- [What needs to be done]:
Exactly the lines from the start of the data below through the line containing "PBE run on hafnium" must be returned, and no others.

- [Task inputs]:

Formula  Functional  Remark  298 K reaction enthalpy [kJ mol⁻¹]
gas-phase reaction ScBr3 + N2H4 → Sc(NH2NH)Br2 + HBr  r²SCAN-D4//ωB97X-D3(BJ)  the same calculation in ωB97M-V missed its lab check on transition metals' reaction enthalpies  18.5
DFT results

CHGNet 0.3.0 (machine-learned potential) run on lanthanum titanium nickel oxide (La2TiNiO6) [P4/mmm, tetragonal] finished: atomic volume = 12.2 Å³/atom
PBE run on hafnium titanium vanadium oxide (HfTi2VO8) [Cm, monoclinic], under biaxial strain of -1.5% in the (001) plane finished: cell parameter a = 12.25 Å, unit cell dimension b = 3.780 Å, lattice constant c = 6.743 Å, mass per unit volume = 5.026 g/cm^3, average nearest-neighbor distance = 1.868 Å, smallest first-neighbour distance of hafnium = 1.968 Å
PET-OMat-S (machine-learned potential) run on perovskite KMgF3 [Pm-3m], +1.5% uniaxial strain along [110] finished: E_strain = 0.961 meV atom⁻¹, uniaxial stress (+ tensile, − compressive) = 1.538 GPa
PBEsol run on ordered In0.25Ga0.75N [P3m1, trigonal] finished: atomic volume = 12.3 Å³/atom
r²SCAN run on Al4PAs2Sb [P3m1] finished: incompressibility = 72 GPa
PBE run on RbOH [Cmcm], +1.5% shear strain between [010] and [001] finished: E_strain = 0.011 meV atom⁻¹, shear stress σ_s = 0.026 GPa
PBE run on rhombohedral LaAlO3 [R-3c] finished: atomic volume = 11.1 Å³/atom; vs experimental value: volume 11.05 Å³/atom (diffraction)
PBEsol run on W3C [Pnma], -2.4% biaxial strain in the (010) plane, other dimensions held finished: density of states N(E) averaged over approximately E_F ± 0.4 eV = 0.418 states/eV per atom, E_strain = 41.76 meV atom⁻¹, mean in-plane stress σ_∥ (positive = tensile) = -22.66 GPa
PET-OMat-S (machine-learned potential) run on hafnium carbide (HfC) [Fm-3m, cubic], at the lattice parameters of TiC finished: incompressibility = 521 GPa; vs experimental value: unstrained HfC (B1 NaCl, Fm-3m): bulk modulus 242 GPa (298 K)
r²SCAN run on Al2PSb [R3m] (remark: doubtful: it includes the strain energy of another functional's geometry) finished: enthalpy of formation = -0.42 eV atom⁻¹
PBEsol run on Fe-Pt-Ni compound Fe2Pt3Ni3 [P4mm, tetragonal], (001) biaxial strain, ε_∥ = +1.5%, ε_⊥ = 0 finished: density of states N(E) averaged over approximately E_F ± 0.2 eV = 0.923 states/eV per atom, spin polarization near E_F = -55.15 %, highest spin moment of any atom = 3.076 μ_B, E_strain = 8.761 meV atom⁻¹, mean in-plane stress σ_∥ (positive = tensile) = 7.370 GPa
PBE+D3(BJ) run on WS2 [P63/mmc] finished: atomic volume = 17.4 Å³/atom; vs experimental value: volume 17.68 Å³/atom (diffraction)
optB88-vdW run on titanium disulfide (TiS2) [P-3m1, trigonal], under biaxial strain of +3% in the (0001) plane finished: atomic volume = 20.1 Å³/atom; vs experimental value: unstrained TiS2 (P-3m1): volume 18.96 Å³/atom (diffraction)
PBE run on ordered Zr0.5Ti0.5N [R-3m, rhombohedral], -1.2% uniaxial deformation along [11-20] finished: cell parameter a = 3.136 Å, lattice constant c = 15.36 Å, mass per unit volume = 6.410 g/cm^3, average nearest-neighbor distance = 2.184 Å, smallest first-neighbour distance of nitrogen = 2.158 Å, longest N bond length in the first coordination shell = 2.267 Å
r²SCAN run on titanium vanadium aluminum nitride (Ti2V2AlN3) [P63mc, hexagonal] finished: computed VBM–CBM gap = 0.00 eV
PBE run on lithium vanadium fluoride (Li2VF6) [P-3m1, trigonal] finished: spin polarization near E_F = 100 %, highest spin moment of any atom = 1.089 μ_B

- [Task response]:
Formula  Functional  Remark  298 K reaction enthalpy [kJ mol⁻¹]
gas-phase reaction ScBr3 + N2H4 → Sc(NH2NH)Br2 + HBr  r²SCAN-D4//ωB97X-D3(BJ)  the same calculation in ωB97M-V missed its lab check on transition metals' reaction enthalpies  18.5
DFT results

CHGNet 0.3.0 (machine-learned potential) run on lanthanum titanium nickel oxide (La2TiNiO6) [P4/mmm, tetragonal] finished: atomic volume = 12.2 Å³/atom
PBE run on hafnium titanium vanadium oxide (HfTi2VO8) [Cm, monoclinic], under biaxial strain of -1.5% in the (001) plane finished: cell parameter a = 12.25 Å, unit cell dimension b = 3.780 Å, lattice constant c = 6.743 Å, mass per unit volume = 5.026 g/cm^3, average nearest-neighbor distance = 1.868 Å, smallest first-neighbour distance of hafnium = 1.968 Å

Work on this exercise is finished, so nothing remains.